One of my Tweeps asked how one could hate an entire race of people.

I need more than 140 characters to answer that.

Before I moved to the latest projects (I say this after growing up in REAL projects. That cost about two grand a month less), I think I liked everyone. Or, at least, I didn’t write off a person’s entire family or country of origin because they were a dick.

A dick is a dick. Sorry you happen to be related to him/her. I won’t hold it against you.

Then I met Thundercunt, Big Giant Pussy, Fraggle and Baby Who Cries as Much as Daddy.

I went out dancing Friday night and someone asked what nationality they are. Which would normally make me flip my shit. Because that’s just wrong.

But in this case, I was only too happy to say I “hate-ee” them very, very much. So they must be from Haiti.

Everyone laughed.

I got home late after a fun night. I was asleep not two hours when Big Giant Pussy started loud-talking right over my head. I found out Thundercunt was doing the same over Mom’s head.

I wonder if they spent the night in different bedrooms, after yelling and rattling the ceiling all day and bouncing the kids to and from the parking garage.

In any case, the morning was filled with their bullshit. By 10 a.m., the “yo-yo-motherfucker” music was BLASTING. These twits don’t seem to consider maybe a Rugrats soundtrack or Baby Einstein.
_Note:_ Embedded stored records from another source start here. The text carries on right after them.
Relaxed structures: Sc5Co2Au

In Sc5Co2Au, one Au atom in 4 was replaced by Li, Ni or Cu. All runs used one cell of 32 atoms, in which the atoms and the lattice relaxed.

Sc5Co2Au (Fmmm), relaxed in r2SCAN:
{"group": "Fmmm", "cell": {"a": 9.682, "b": 9.696, "c": 12.893}, "sites": [["Au", "8f", 0.25, 0.25, 0.25], ["Co", "8g", 0.1192, 0, 0.5], ["Co", "8h", 0, 0.1197, 0], ["Sc", "8e", 0.25, 0.25, 0], ["Sc", "16m", 0, 0.1735, 0.3622], ["Sc", "16n", 0.1734, 0, 0.1377]]}

Sc5Co2Au (Fmmm), relaxed in PBEsol:
{"group": "Fmmm", "cell": {"a": 9.672, "b": 9.702, "c": 12.473}, "sites": [["Au", "8f", 0.25, 0.25, 0.25], ["Co", "8g", 0.1275, 0, 0.5], ["Co", "8h", 0, 0.1282, 0], ["Sc", "8e", 0.25, 0.25, 0], ["Sc", "16m", 0, 0.1674, 0.3627], ["Sc", "16n", 0.1673, 0, 0.137]]}

Sc5Co2Au (Fmmm), relaxed in r2SCAN+rVV10:
{"group": "Fmmm", "cell": {"a": 9.661, "b": 9.677, "c": 12.791}, "sites": [["Au", "8f", 0.25, 0.25, 0.25], ["Co", "8g", 0.1205, 0, 0.5], ["Co", "8h", 0, 0.121, 0], ["Sc", "8e", 0.25, 0.25, 0], ["Sc", "16m", 0, 0.1722, 0.3618], ["Sc", "16n", 0.1721, 0, 0.1381]]}

Sc5Co2Au (Fmmm), relaxed in HSE06:
{"group": "Fmmm", "cell": {"a": 9.707, "b": 9.75, "c": 12.781}, "sites": [["Au", "8f", 0.25, 0.25, 0.25], ["Co", "8g", 0.123, 0, 0.5], ["Co", "8h", 0, 0.1239, 0], ["Sc", "8e", 0.25, 0.25, 0], ["Sc", "16m", 0, 0.1728, 0.3632], ["Sc", "16n", 0.1728, 0, 0.1366]]}

Li substituting for Au in Sc5Co2Au (Fmmm), 1 in 4, relaxed in r2SCAN:
{"group": "C222", "cell": {"a": 9.95, "b": 12.282, "c": 9.923}, "sites": [["Au", "2b", 0, 0.5, 0], ["Au", "2c", 0, 0.5, 0.5], ["Au", "2d", 0, 0, 0.5], ["Co", "4k", 0.25, 0.25, 0.1121], ["Co", "4k", 0.25, 0.25, 0.3823], ["Co", "8l", 0.1149, 0.2453, 0.7528], ["Li", "2a", 0, 0, 0], ["Sc", "4g", 0, 0.246, 0], ["Sc", "4h", 0, 0.2494, 0.5], ["Sc", "8l", 0.0846, 0.3843, 0.2496], ["Sc", "8l", 0.094, 0.1133, 0.257], ["Sc", "8l", 0.2405, 0.3853, 0.9089], ["Sc", "8l", 0.2478, 0.3856, 0.587]]}

Li substituting for Au in Sc5Co2Au (Fmmm), 1 in 4, relaxed in PBEsol:
{"group": "C222", "cell": {"a": 9.847, "b": 12.179, "c": 9.815}, "sites": [["Au", "2b", 0, 0.5, 0], ["Au", "2c", 0, 0.5, 0.5], ["Au", "2d", 0, 0, 0.5], ["Co", "4k", 0.25, 0.25, 0.1131], ["Co", "4k", 0.25, 0.25, 0.3827], ["Co", "8l", 0.1151, 0.2455, 0.7522], ["Li", "2a", 0, 0, 0], ["Sc", "4g", 0, 0.2464, 0], ["Sc", "4h", 0, 0.2491, 0.5], ["Sc", "8l", 0.0845, 0.3846, 0.2498], ["Sc", "8l", 0.0933, 0.1132, 0.2566], ["Sc", "8l", 0.2411, 0.3853, 0.9096], ["Sc", "8l", 0.2478, 0.3859, 0.5869]]}

Li substituting for Au in Sc5Co2Au (Fmmm), 1 in 4, relaxed in r2SCAN+rVV10:
{"group": "C222", "cell": {"a": 9.92, "b": 12.211, "c": 9.893}, "sites": [["Au", "2b", 0, 0.5, 0], ["Au", "2c", 0, 0.5, 0.5], ["Au", "2d", 0, 0, 0.5], ["Co", "4k", 0.25, 0.25, 0.112], ["Co", "4k", 0.25, 0.25, 0.3822], ["Co", "8l", 0.1149, 0.2451, 0.7528], ["Li", "2a", 0, 0, 0], ["Sc", "4g", 0, 0.2461, 0], ["Sc", "4h", 0, 0.2491, 0.5], ["Sc", "8l", 0.0848, 0.3848, 0.2497], ["Sc", "8l", 0.0942, 0.1125, 0.2568], ["Sc", "8l", 0.2407, 0.386, 0.9086], ["Sc", "8l", 0.2477, 0.3862, 0.5873]]}

Li substituting for Au in Sc5Co2Au (Fmmm), 1 in 4, relaxed in HSE06:
{"group": "C222", "cell": {"a": 9.948, "b": 12.306, "c": 9.931}, "sites": [["Au", "2b", 0, 0.5, 0], ["Au", "2c", 0, 0.5, 0.5], ["Au", "2d", 0, 0, 0.5], ["Co", "4k", 0.25, 0.25, 0.1027], ["Co", "4k", 0.25, 0.25, 0.3793], ["Co", "8l", 0.1125, 0.2426, 0.7585], ["Li", "2a", 0, 0, 0], ["Sc", "4g", 0, 0.2424, 0], ["Sc", "4h", 0, 0.2468, 0.5], ["Sc", "8l", 0.082, 0.3813, 0.2496], ["Sc", "8l", 0.0981, 0.1128, 0.2566], ["Sc", "8l", 0.2377, 0.3859, 0.9055], ["Sc", "8l", 0.2457, 0.3839, 0.5861]]}

Ni substituting for Au in Sc5Co2Au (Fmmm), 1 in 4, relaxed in r2SCAN:
{"group": "C222", "cell": {"a": 9.594, "b": 13.022, "c": 9.591}, "sites": [["Au", "2b", 0, 0.5, 0], ["Au", "2c", 0, 0.5, 0.5], ["Au", "2d", 0, 0, 0.5], ["Co", "4k", 0.25, 0.25, 0.1308], ["Co", "4k", 0.25, 0.25, 0.3663], ["Co", "8l", 0.1322, 0.2499, 0.7523], ["Ni", "2a", 0, 0, 0], ["Sc", "4g", 0, 0.2563, 0], ["Sc", "4h", 0, 0.2474, 0.5], ["Sc", "8l", 0.0722, 0.1104, 0.2424], ["Sc", "8l", 0.077, 0.389, 0.2515], ["Sc", "8l", 0.2407, 0.1089, 0.9268], ["Sc", "8l", 0.25, 0.3875, 0.5757]]}

Ni substituting for Au in Sc5Co2Au (Fmmm), 1 in 4, relaxed in PBEsol:
{"group": "C222", "cell": {"a": 9.56, "b": 12.698, "c": 9.553}, "sites": [["Au", "2b", 0, 0.5, 0], ["Au", "2c", 0, 0.5, 0.5], ["Au", "2d", 0, 0, 0.5], ["Co", "4k", 0.25, 0.25, 0.125], ["Co", "4k", 0.25, 0.25, 0.3719], ["Co", "8l", 0.1266, 0.2504, 0.7521], ["Ni", "2a", 0, 0, 0], ["Sc", "4g", 0, 0.2562, 0], ["Sc", "4h", 0, 0.2477, 0.5], ["Sc", "8l", 0.0758, 0.111, 0.2425], ["Sc", "8l", 0.0813, 0.3887, 0.2514], ["Sc", "8l", 0.2409, 0.1095, 0.9229], ["Sc", "8l", 0.25, 0.1129, 0.5797]]}

Ni substituting for Au in Sc5Co2Au (Fmmm), 1 in 4, relaxed in r2SCAN+rVV10:
{"group": "C222", "cell": {"a": 9.569, "b": 12.944, "c": 9.566}, "sites": [["Au", "2b", 0, 0.5, 0], ["Au", "2c", 0, 0.5, 0.5], ["Au", "2d", 0, 0, 0.5], ["Co", "4k", 0.25, 0.25, 0.1299], ["Co", "4k", 0.25, 0.25, 0.3668], ["Co", "8l", 0.1314, 0.25, 0.7523], ["Ni", "2a", 0, 0, 0], ["Sc", "4g", 0, 0.2562, 0], ["Sc", "4h", 0, 0.2475, 0.5], ["Sc", "8l", 0.073, 0.1101, 0.2425], ["Sc", "8l", 0.0778, 0.3894, 0.2515], ["Sc", "8l", 0.2409, 0.1085, 0.9259], ["Sc", "8l", 0.25, 0.3878, 0.5765]]}

Ni substituting for Au in Sc5Co2Au (Fmmm), 1 in 4, relaxed in HSE06:
{"group": "C222", "cell": {"a": 9.67, "b": 12.821, "c": 9.648}, "sites": [["Au", "2b", 0, 0.5, 0], ["Au", "2c", 0, 0.5, 0.5], ["Au", "2d", 0, 0, 0.5], ["Co", "4k", 0.25, 0.25, 0.1095], ["Co", "4k", 0.25, 0.25, 0.3569], ["Co", "8l", 0.127, 0.2503, 0.7592], ["Ni", "2a", 0, 0, 0], ["Sc", "4g", 0, 0.2594, 0], ["Sc", "4h", 0, 0.2484, 0.5], ["Sc", "8l", 0.073, 0.1136, 0.2428], ["Sc", "8l", 0.0817, 0.3884, 0.2527], ["Sc", "8l", 0.2387, 0.1077, 0.9219], ["Sc", "8l", 0.2494, 0.1155, 0.5767]]}

Cu substituting for Au in Sc5Co2Au (Fmmm), 1 in 4, relaxed in r2SCAN:
{"group": "C222", "cell": {"a": 9.689, "b": 12.817, "c": 9.669}, "sites": [["Au", "2b", 0, 0.5, 0], ["Au", "2c", 0, 0.5, 0.5], ["Au", "2d", 0, 0, 0.5], ["Co", "4k", 0.25, 0.25, 0.127], ["Co", "4k", 0.25, 0.25, 0.3682], ["Co", "8l", 0.1288, 0.2494, 0.7523], ["Cu", "2a", 0, 0, 0], ["Sc", "4g", 0, 0.2514, 0], ["Sc", "4h", 0, 0.2489, 0.5], ["Sc", "8l", 0.0768, 0.1111, 0.2476], ["Sc", "8l", 0.0784, 0.3881, 0.2504], ["Sc", "8l", 0.2472, 0.1105, 0.9228], ["Sc", "8l", 0.2499, 0.3873, 0.5782]]}

Cu substituting for Au in Sc5Co2Au (Fmmm), 1 in 4, relaxed in PBEsol:
{"group": "C222", "cell": {"a": 9.703, "b": 12.375, "c": 9.676}, "sites": [["Au", "2b", 0, 0.5, 0], ["Au", "2c", 0, 0.5, 0.5], ["Au", "2d", 0, 0, 0.5], ["Co", "4k", 0.25, 0.25, 0.1198], ["Co", "4k", 0.25, 0.25, 0.3772], ["Co", "8l", 0.1208, 0.2492, 0.7517], ["Cu", "2a", 0, 0, 0], ["Sc", "4g", 0, 0.2499, 0], ["Sc", "4h", 0, 0.2486, 0.5], ["Sc", "8l", 0.0832, 0.1114, 0.2479], ["Sc", "8l", 0.0837, 0.3871, 0.2502], ["Sc", "8l", 0.2483, 0.1115, 0.917], ["Sc", "8l", 0.2495, 0.3868, 0.5839]]}

Cu substituting for Au in Sc5Co2Au (Fmmm), 1 in 4, relaxed in r2SCAN+rVV10:
{"group": "C222", "cell": {"a": 9.675, "b": 12.705, "c": 9.653}, "sites": [["Au", "2b", 0, 0.5, 0], ["Au", "2c", 0, 0.5, 0.5], ["Au", "2d", 0, 0, 0.5], ["Co", "4k", 0.25, 0.25, 0.1256], ["Co", "4k", 0.25, 0.25, 0.3696], ["Co", "8l", 0.1274, 0.2494, 0.7522], ["Cu", "2a", 0, 0, 0], ["Sc", "4g", 0, 0.2512, 0], ["Sc", "4h", 0, 0.2489, 0.5], ["Sc", "8l", 0.0781, 0.1107, 0.2476], ["Sc", "8l", 0.0797, 0.3884, 0.2504], ["Sc", "8l", 0.2474, 0.1101, 0.9215], ["Sc", "8l", 0.2499, 0.3876, 0.5795]]}

Cu substituting for Au in Sc5Co2Au (Fmmm), 1 in 4, relaxed in HSE06 (doubtful: this method may have relaxed the cell to another structure than the given one):
{"group": "C222", "cell": {"a": 9.847, "b": 12.43, "c": 9.811}, "sites": [["Au", "2b", 0, 0.5, 0], ["Au", "2c", 0, 0.5, 0.5], ["Au", "2d", 0, 0, 0.5], ["Co", "4k", 0.25, 0.25, 0.0998], ["Co", "4k", 0.25, 0.25, 0.3705], ["Co", "8l", 0.1185, 0.2481, 0.7623], ["Cu", "2a", 0, 0, 0], ["Sc", "4g", 0, 0.2477, 0], ["Sc", "4h", 0, 0.2491, 0.5], ["Sc", "8l", 0.0844, 0.3842, 0.25], ["Sc", "8l", 0.0865, 0.1138, 0.2503], ["Sc", "8l", 0.2493, 0.3913, 0.9113], ["Sc", "8l", 0.2497, 0.3839, 0.583]]}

You know, kid-friendly stuff.

In any case, they were fighting over the music.

Mom and I ran errands late in the day. I was so tired, I burst into tears. So so so tired.

Here’s the deal. I hear people with that LOUD voice, with that horrible accent, bellowing and blubbering through stores like I hear upstairs … and I LOSE MY SHIT.

I know my hatred is directed right up at 2409. 100% hatred, all for them.

But …

Anybody who looks and sounds like them? On my shit list.

One nasty woman in a store started bellowing at mom. Mom gave her a dirty look. The woman snapped at her for looking at her that way.

Now, Mom normally wouldn’t say shit even if she had a mouthful. But not this time. She said, “How about not SCREAMING in my ear like you’re uncivilized?”

Go, mom!

I know everyone says God doesn’t change situations; he puts you in situations to change you.

So I’m turning into a short-fused, angry asshole over this bullshit. And I don’t know if these fuckwits are from Haiti but I really, really feel threatened and afraid by their sharp voices, threats that they’re going to “get” me and the fact that they will get all up in my face and antagonize me.

Further, I hate being disrespected. Everyone else here says hello and holds the doors and treats me nicely. Who the fuck are these uncouth asswipes to use my hair to wipe their stank asses?

So to answer the Tweep’s question, how can someone hate an entire group of people? Well, that’s how.

I would feel less threatened, yes, if they looked and sounded like me. Or if they responded to reason. But you wanna act like a savage and I don’t have anyone else setting a positive example, well. I may be a jerk but I’m assuming dipshit till proven otherwise.